The incremental progression from fixed to random factors in the analysis of variance: a new synthesis

Abstract

Classically, the distinction between a fixed versus a random factor in analysis of variance has been considered a binary choice. Here we consider that any given factor can also occur along an incremental series of steps between these two extremes, depending on the sampling fraction of its levels from the wider population. Fixed factors occur where all possible levels are drawn, and random factors occur in the limit as the population of possible levels approaches infinity.
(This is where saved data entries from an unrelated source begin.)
DFT results

| crystal | case | theory | remark | result |
|---|---|---|---|---|
| benzaldehyde adsorbed on bare θ-TaN(0001), ending in Ta | coverage 1.12 per nm², intact | rev-vdW-DF2 | the surface is metastable, as it has a lower form | minimum O-Ta distance between adsorbate O and surface Ta 1.99 Å |
| NO on clean Ta(110) | undissociated, 0.81 molecules/nm² | r2SCAN+rVV10 | at best metastable, as a reacted form is lower in r2SCAN+rVV10 | minimum O-Ta distance between adsorbate O and surface Ta 2.22 Å; minimum N-Ta distance between adsorbate N and surface Ta 2.02 Å; largest-magnitude change in N-O bond length on adsorption (signed) 0.282 Å |
| H2O adsorbed on the clean TaC(100) surface | undissociated, 0.78 molecules/nm² | vdW-DF2 | - | minimum O-Ta distance between adsorbate O and surface Ta 2.43 Å |
| adsorbed O atom on amorphous Ta2O5 (4.7 OH/nm²) | coverage of 0.79 nm⁻² | r2SCAN+rVV10 | one small patch, and a learned potential made the glass; the surface is metastable, as it has a lower form; a bond of the surface opens | minimum O-Ta distance between adsorbate O and surface Ta 1.94 Å; shortest O–O adsorbate–surface bond 1.47 Å |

Compound, Space group, System, Method, Remark, Result
Zn₃Hg₃S₄Se₂, No. 8, "neutral interstitial zinc (Znᵢ), 36-atom cell, from the pure elements", DFT (PBEsol), doubtful: a label or description may not fit the structure that was computed, formation energy 1.07 eV
Sr4Al3Ga3, Amm2, -, HSE06 hybrid DFT, -, volume 29.4 Å³/atom
AlGa₂Sc₂, No. 127, "neutral aluminum-on-scandium antisite (Al_Sc), 30-atom cell, from the pure elements", MS-B86bl, doubtful: it includes the strain energy of another functional's geometry, formation energy 1.83 eV
Rh₃Ca₄H₁₂, No. 229, "fluorine-for-hydrogen substitution (F_H) (1-fold site), 1 in 24", DFT (PBEsol), -, substitution energy -3.31 eV
GaZn₃La₄, No. 166, -, DFT-LDA, -, density of states within about 0.4 eV of the Fermi level 0.901 states/eV per atom
In₂AuNi, No. 164, "(112̄0) facet, 4.2 Å film", AM05, -, theoretical band gap 0.00 eV
RhNi3Al4, P4/mmm, -, HSE06 hybrid DFT, -, theoretical band gap 0.00 eV
CaGe₂P₂, No. 166, -, rev-vdW-DF2, -, density of states within about 0.4 eV of the Fermi level 0.115 states/eV per atom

low-cristobalite SiO$_2$(101) carrying 4.9 single silanol (≡Si–OH) sites per nm², etch step (*O)3SnF + HF(g) + H2O(g) → (*O)2SnF2···*OH + H2O(g) (HF adding across the Sn-O back bond, with H2O as the proton's relay; Sn in place of the reacting Si atom), 1.63 nm² surface cell
functional: r2SCAN+rVV10
Sn–F distance of the newly created bond at the product geometry: 1.93 Å
O–H distance of the newly created bond at the product geometry: 0.97 Å

(0001) face of beta-Si$_3$N$_4$ carrying 6.0 NH$_2$ and 6.0 NH groups per square nanometer, etch step (*N)2SnF2 + HF(g) → (*N)SnF3···*NH (HF adding across the Sn-N back bond; once the site has reacted with 1 HF; Sn in place of the reacting Si atom; the site also has a dative bond to *NH2), 1.50 nm² surface cell
functional: r2SCAN+rVV10
Sn–F distance of the newly created bond at the product geometry: 2.04 Å
N–H distance of the newly created bond at the product geometry: 1.03 Å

Simulation summary

r²SCAN run on intermetallic LiGdPtSn (F-43m, cubic) finished: ratio of bulk modulus to shear modulus = 1.91, longitudinal sound velocity = 4.04 km/s, transverse acoustic velocity = 2.24 km/s, v_m = 2.50 km/s, characteristic Debye temperature Θ = 278 K, theoretical minimum κ_L = 0.66 W/(m·K)
r²SCAN run on scandium aluminum silicide Sc4Al3Si (Pmm2, orthorhombic) finished: average volume per atom = 20.4 Å³ per atom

crystal & symmetry & method & DMFT refractive index n in the long-wavelength limit \\
\hline
MgFeGaO4 & Imma & PBEsol+DMFT at 600 K with no U on the anions, paramagnetic, at long wavelengths & 1.902 \\
NiTeO4 & P21/c & r2SCAN+DMFT at 600 K with no U on the anions, paramagnetic, at long wavelengths & 2.21 \\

First-principles data

## CrThS3(111) slab [#62]
r²SCAN+rVV10 results
surface energy per unit area: 1.0 J/m²

## AgCdTeI(11-22) slab [#156]
r²SCAN+rVV10 results
surface energy per unit area: 0.3 J/m²

## Ag2CuAsS4 [I-42m], (111) surface
DFT (r2SCAN) results
remark: may be polar
surface energy per unit area: 0.3 J/m²

## CaAl2O4 [P21/c], (110) surface
DFT (r2SCAN) results
surface energy per unit area: 1.5 J/m²

## NbV2Si(211) slab [#131]
DFT (r2SCAN) results
surface energy per unit area: 2.3 J/m²

## Ba3Sc4O9(02-27) slab [#148]
DFT (r2SCAN) results
remark: perhaps lowered by a distortion
surface energy per unit area: 1.1 J/m²

## mackinawite (FeS) [#129], (001) slab
r²SCAN+rVV10 results
surface energy per unit area: 0.2 J/m²

## Zn2RhIr3S8 [P-43m], (110) surface
DFT (r2SCAN) results
remark: may be polar
surface energy per unit area: 1.2 J/m²

## Li4AlBO2N2(111) slab [#59]
DFT (r2SCAN) results
surface energy per unit area: 1.0 J/m²

## FeCo3Ni3B3 [P63mc], (0001) surface
DFT (r2SCAN) results
surface energy per unit area: 2.5 J/m²

## Cs8CrO5(N3)3F [P1], (100) surface, no spin
r²SCAN+rVV10 results
remark: perhaps lowered by a distortion
surface energy per unit area: 0.3 J/m²

## Ag2Mn4GeTe3(102) slab [#115]
r²SCAN+rVV10 results
remark: perhaps lowered by a distortion
surface energy per unit area: 0.5 J/m²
Experiment gives ZnMoO4 (P-1) a volume of 14.27 Å³/atom (diffraction).
Q: What does r2SCAN+U give for ZnMoO4 [I-4]?
A: The average volume per atom is 25.1 Å³/atom.

In the lab, CsFeS2 (Immm) shows a volume of 28.79 Å³/atom (diffraction).
Task: estimate the r2SCAN+rVV10 result for CsFeS2 [Immm, No. 71].
Answer: average volume per atom 28.3 Å³/atom

Q: What does r2SCAN+rVV10 give for Tl2Cu2PdO4 [I4/mmm, No. 139]?
A: The average volume per atom is 16.9 Å³/atom.

Task: estimate the r2SCANh result for lithium aluminum disulfide [R-3m, No. 166].
Answer: average volume per atom 15.8 Å³/atom

Q: What does r2SCAN meta-GGA give for NiTiS3 [C2/m, No. 12]?
A: The average volume per atom is 17.2 Å³/atom.

Task: estimate the r2SCAN+rVV10 result for europium diselenide [Fddd, No. 70].
Answer: average volume per atom 26.7 Å³/atom

Measurements on Eu3Pt7B2 (R-3m) find a volume of 16.95 Å³/atom (293 K, diffraction).
Q: What does DFT (PBE) give for Eu3Pt7B2 [R-3m, No. 166]?
A: The average volume per atom is 17.3 Å³/atom.

Measurements on NdAu2In (Fm-3m) find a volume of 21.71 Å³/atom (diffraction).
Task: estimate the r2SCAN+rVV10 result for NdAu2In [Fm-3m, No. 225].
Answer: average volume per atom 21.9 Å³/atom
DFT results

With DFT (PBEsol), we obtain for Ag2Zn3Al3 in R32, #155 (remark: without LO-TO splitting) a highest Γ-point phonon frequency of 368 cm^-1.
Calculations on Na2InYIBr5 in P1, #1 with DFT (PBEsol) (remark: without LO-TO splitting) yield a highest Γ-point phonon frequency of 184 cm^-1.
Calculations on Pt2CoAl3 in P4/mmm, #123 with PET-OMat-S (machine-learned potential) (remark: without LO-TO splitting) yield a highest Γ-point phonon frequency of 344 cm^-1.
With DFT (PBEsol), we obtain for LaZn3Ge in I4mm, #107 (remark: without LO-TO splitting) a highest Γ-point phonon frequency of 226 cm^-1.
With SevenNet-l3i5 (machine-learned potential), we obtain for TlAlPAs in R3m, #160 (on the lattice of InAlPAs) (remark: without LO-TO splitting) a highest Γ-point phonon frequency of 440 cm^-1.
With MACE-MPA-0 (machine-learned potential), we obtain for PbMnF6 in R-3, #148 (remark: without LO-TO splitting) a highest Γ-point phonon frequency of 531 cm^-1.
Calculations on Mg6SSe2Te3 in Pm, #6 (+1.2% biaxial strain in the (100) plane) with DFT (r2SCAN) (remark: without LO-TO splitting) yield a highest Γ-point phonon frequency of 324 cm^-1.
With DFT (PBEsol), we obtain for CsCl-type PdIn (+1.6% uniaxial strain along [110], other dimensions held) (remark: without LO-TO splitting) a highest Γ-point phonon frequency of 146 cm^-1.
With DFT (PBEsol), we obtain for MgSiO3 in C2/m, #12 (+0.8% biaxial strain in the (001) plane) (remark: without LO-TO splitting) a highest Γ-point phonon frequency of 1021 cm^-1. When unstrained MgSiO3 (R-3) is measured, the highest zone-centre phonon is 802 cm⁻¹ (powder, 293 K, Raman spectroscopy).
With DFT (PBEsol), we obtain for ZnLa2 in Cmcm, #63 (on the lattice of MgLa2) (remark: without LO-TO splitting) a highest Γ-point phonon frequency of 116 cm^-1.
With hybrid DFT (HSE06), we obtain for In2Se in P-3m1 (on the lattice of In2Te) (remark: without LO-TO splitting) a highest Γ-point phonon frequency of 93 cm^-1.
Calculations on ordered In0.5Al0.5S in Pnma, #62 with PET-OMat-S (machine-learned potential) (remark: without LO-TO splitting) yield a highest Γ-point phonon frequency of 554 cm^-1.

When some identifiable fraction of a finite population of possible levels is drawn, the factor can be thought of as something in between fixed and random, and can be analysed explicitly as finite directly within the analysis of variance (ANOVA) framework. Requiring explicit specification of the population size from which observed levels are drawn for each factor, we provide a unified approach to derive expectations of mean squares (EMS) in ANOVA for any types of factors along the entire graded progression from fixed to random, inclusive, that may be nested within or crossed with one another, from balanced, asymmetrical or unbalanced designs, including multi-level hierarchical sampling designs, mixed models and interactions. Implications for estimation of variance components, tailored bootstrap methods and tests of hypotheses under minimal assumptions of exchangeability are described and further extended to multivariate dissimilarity-based settings.